The planet was discovered by the Lick-Carnegie Exoplanet Survey headed up by Dr. Steven Vogt.  The team has taken to calling it “Zarmina” after Steven Vogt’s wife, which I think this is a very beautiful name for a world.  I’m also moved by the fact that Dr. Vogt’s first impulse would be to name the world after his spouse (and I also like the fact that she has a Pashtun name).  Unfortunately we’ll probably get stuck with something less euphonious—probably “Gliese 581 g”.  I guess our astronomical naming conventions confer mixed blessings—I’m still happy we don’t call Uranus “Georgium Sidus” like Sir William Herschel desired.

Speaking of Herschel and planetary discovery, I was pleased to see that Vogt continued Sir William’s glorious tradition of exuberant speculation about extraterrestrial life.

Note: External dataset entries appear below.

ML estimates for real and hypothetical materials

Within ML-r²SCAN, Ti5RhPt4 (space group P4/mmm) is found to have a free-carrier plasma frequency of 4.75 eV.

Within ML-r²SCAN, Sc10Sn3Sb3 (space group P-62m) is found to have a free-carrier plasma frequency of 1.99 eV.

Within ML-r²SCAN, Sr3HfIn7Ga7 (space group I4/mmm) is found to have a ħω_p (r²SCAN) of 4.19 eV.

Within ML-r²SCAN+rVV10, Zn8SbPd7S8 (space group P2/m) is found to have a free-carrier plasma frequency of 2.38 eV.

Within ML-r²SCAN, Sc3Ni7Zn2 (space group R-3m) is found to have a free-carrier plasma frequency of 3.06 eV.

Within ML-r²SCAN, from the Fermi surface, Ca3WC3 (space group P4/mmm) is found to have an average plasma frequency of 2.07 eV.

Within ML-r²SCAN, YScIn2 (space group P4_12_12) is found to have a free-carrier plasma frequency of 2.69 eV.

Fe3GaSn2 (space group P6/mmm) was studied in ML-r²SCAN, where its free-carrier plasma frequency equals 2.48 eV.

Within ML-r²SCAN, TaWGa (space group Pnma) is found to have a free-carrier plasma frequency of 3.40 eV.

Within ML-r²SCAN, Ni2PtSi4 (space group R-3m) is found to have a free-carrier plasma frequency of 6.20 eV.

PuIn2Sb (space group P4/mmm) was studied in ML-r²SCAN, where its free-carrier plasma frequency equals 3.45 eV.

Within ML-r²SCAN, BaCu2GaGe (space group P4/nmm) is found to have a free-carrier plasma frequency of 4.57 eV.

Within ML-r²SCAN, PtRh3In4 (space group I4/mmm) is found to have a free-carrier plasma frequency of 5.26 eV.

Co3AlSi4 (space group R-3m) was studied in ML-r²SCAN, from the Fermi surface, where its average plasma frequency equals 4.72 eV.

Within ML-r²SCAN+rVV10, In2Ge2Te (space group I4_1/amd) is found to have a free-carrier plasma frequency of 1.38 eV.

Within ML-r²SCAN, Zr6CoSn2 (space group P-62m) is found to have a free-carrier plasma frequency of 3.44 eV.

Within an ML model of the bands' velocities (r²SCAN, with PBEsol's spin-orbit correction), Sn2Te3 (space group P-3m1) is found to have a ħω_p (r²SCAN) of 3.16 eV.

Within ML-r²SCAN, Zr2Ni5GaB2 (space group P4/mbm) is found to have a free-carrier plasma frequency of 3.50 eV.

Within ML-r²SCAN, InAg7F12 (space group Im-3) is found to have a free-carrier plasma frequency of 0.92 eV.

WRhIr2 (space group Amm2) was studied in ML-r²SCAN, where its free-carrier plasma frequency equals 4.50 eV.

La4InAgPd6 (space group Cm) was studied in ML-r²SCAN, where its free-carrier plasma frequency equals 2.79 eV.

Rh3RuAl3Sn2 (space group P6/mmm) was studied in ML-r²SCAN, where its free-carrier plasma frequency equals 4.69 eV.

Within ML-r²SCAN, Tb3Zn11 (space group Immm) is found to have a free-carrier plasma frequency of 3.99 eV.

Ca2Mg4Zn (space group Cmmm) was studied in ML-r²SCAN, where its free-carrier plasma frequency equals 5.46 eV.

Within ML-r²SCAN, from the Fermi surface, Ba8In2Ga (space group C2/m) is found to have an average plasma frequency of 1.28 eV.

Within ML-r²SCAN, MgScCo3Ni4Ge5 (space group P4mm) is found to have a free-carrier plasma frequency of 3.28 eV.

La3ZnAl (space group Cmcm) was studied in ML-r²SCAN+rVV10, where its free-carrier plasma frequency equals 2.83 eV.

Ba4AgSn (space group C2/c) was studied in ML-r²SCAN, where its free-carrier plasma frequency equals 1.50 eV.

Within ML-r²SCAN, LaMg9CrGa3Pd7 (space group Pnma) is found to have a free-carrier plasma frequency of 3.16 eV.

Within ML-r²SCAN, Ca2MgPt2Ga3 (space group Cm) is found to have a free-carrier plasma frequency of 4.45 eV.

Within ML-r²SCAN, Mg8Ni5Ge7Au2 (space group P3m1) is found to have a free-carrier plasma frequency of 4.88 eV.

Within ML-r²SCAN, from the Fermi surface, Sc3AsN (space group Cmcm) is found to have an average plasma frequency of 2.71 eV.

At this morning’s press conference, Vogt boldly asserted that “my own personal feeling is that the chances of life on this planet are 100 percent.”  He then spoke about the possibilities of polar bear like life-forms living on the planet’s cold night side, thermophilic life-forms on the hot half, and temperate life forms living on the twilight ring dividing the two extremes.

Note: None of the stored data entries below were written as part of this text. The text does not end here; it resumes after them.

{"compound": "orthorhombic Ag4S5SeTe2", "space_group": "Amm2, No. 38", "method": "ML-r²SCAN+rVV10", "imaginary part of the dielectric constant due to interband transitions at 2 eV": 7.5}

| Formula | Space group | Functional | Unscreened plasma frequency [eV] |
|---|---|---|---|
| tetragonal Nb$_{2}$CoAl | No. 99 | ML-r²SCAN | 3.88 |
| tetragonal Re$_{2}$Cu$_{3}$InGe$_{4}$ | No. 115 | ML-r²SCAN | 2.96 |
| orthorhombic Ba$_{2}$Sr$_{6}$In | No. 38 | ML-r²SCAN | 1.35 |
| cubic MnGa$_{3}$Co$_{4}$Ru$_{9}$ | No. 223 | ML-r²SCAN | 3.56 |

Tell us more about the nocturnal space yetis!

As with most science news, the planet’s discovery hasn’t produced a huge splash in the media (the discovery of the most earthlike planet so far known was greatly overshadowed by Tony Curtis’ death).  The few short mainstream news article to mention this discovery were striking to me for their comments sections.  Although many people leaving comments were filled with wonder and curiosity, a distressing number seemed very ignorant of basic scientific principles (or basic principles of anything).  A shocking number of commenters wanted to send all Republicans to Gliese 581g (an equal number wished to send all Democrats instead).  What happened in or national discourse that a citizen’s first reaction to hearing about a new planet is to banish his political foes there?  When did the United States become Renaissance Florence? Other people demanded that we not exploit the newly discovered planet’s resources but instead concentrate on solving our problems here on earth (20.3 light years might seem like a tiny number but it converts to 1.92048727 × 1017 meters).  We probably have better sources of bauxite and blood diamonds! In a similar vein, quite a few folks demanded that we stop studying the heavens altogether and provide them with cushy jobs, new sofas, and tv dinners.  In short, the comments made me sad and frustrated.

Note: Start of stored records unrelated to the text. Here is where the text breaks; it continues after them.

A fitted model's guesses for materials that may not exist (not simulated directly).

CuPd4Ca2As3 (space group P-4m2, No. 115); ML-r²SCAN; shear modulus 23.5 GPa
bcc V, dilute S solute; ML-r²SCAN; heat of solution with respect to the pure elemental solute -1.46 eV
GeSrP2S6 (space group P-31c), N on S's site; ML-HSE06 (remark: further charges may be stable); (-1/0) thermodynamic transition level above the valence band edge 0.68 eV
Nb19Si14B67 glass (at.%); ML-r²SCAN (remark: a learned potential made the glass; the modulus is about 15% above a fully relaxed glass's); Young's modulus E 222 GPa
Cu2CoCl4 (space group I4/m); ML-r²SCAN; hole effective mass 6.9 mₑ
amorphous Al54Hf26Au20 oxide; ML-r²SCAN (remark: a learned potential made the glass); ε(0) 12.9
AgMgVO4 (space group Pnma), Sr on Ag's site; ML-r2SCAN with HSE06 band edges (remark: further charges may be stable); (0/+1) thermodynamic transition level above the valence band edge 2.84 eV
BeScSiO4(OH) (space group P21/c), (010) surface, from the bulk band edges; ML-HSE06; valence band maximum below the vacuum level 8.28 eV
In2Pt3 (space group P63/mmc, No. 194), (10-10) face; ML-r²SCAN; E_vac − E_F 4.49 eV
SnPt2Th (space group Pbcm, No. 57), (110) face; ML-BEEF-vdW, on RPBE's structures; BEEF-vdW adsorption energy of CO -0.97 eV
Y2O3 (space group C2/m, No. 12), vacant oxygen site (Va_O), at the defect's most favorable μ limit; ML-r2SCAN with HSE06 band edges (remark: further charges may be stable); defect formation energy at mid-gap -1.85 eV
Pr2ZrS5 (space group Pnma); ML-r²SCAN (remark: without LO-TO splitting); highest-frequency Γ mode without LO–TO splitting 350 1/cm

Gliesian scientists have reluctantly concluded that Earth is only inhabited by internet trolls and primitive one-party life forms.

Corot and Kepler, the two big missions for spotting earthlike worlds (from the French and NASA respectively), are only just beginning to yield discoveries, so I expect we will be hearing about a lot of earth-like worlds.  Let’s hope humankind grows technologically, socially, and politically as the new planets are tabulated!

[Also, rest in Peace Tony Curtis, I loved you in “The Great Race” when I was 6.]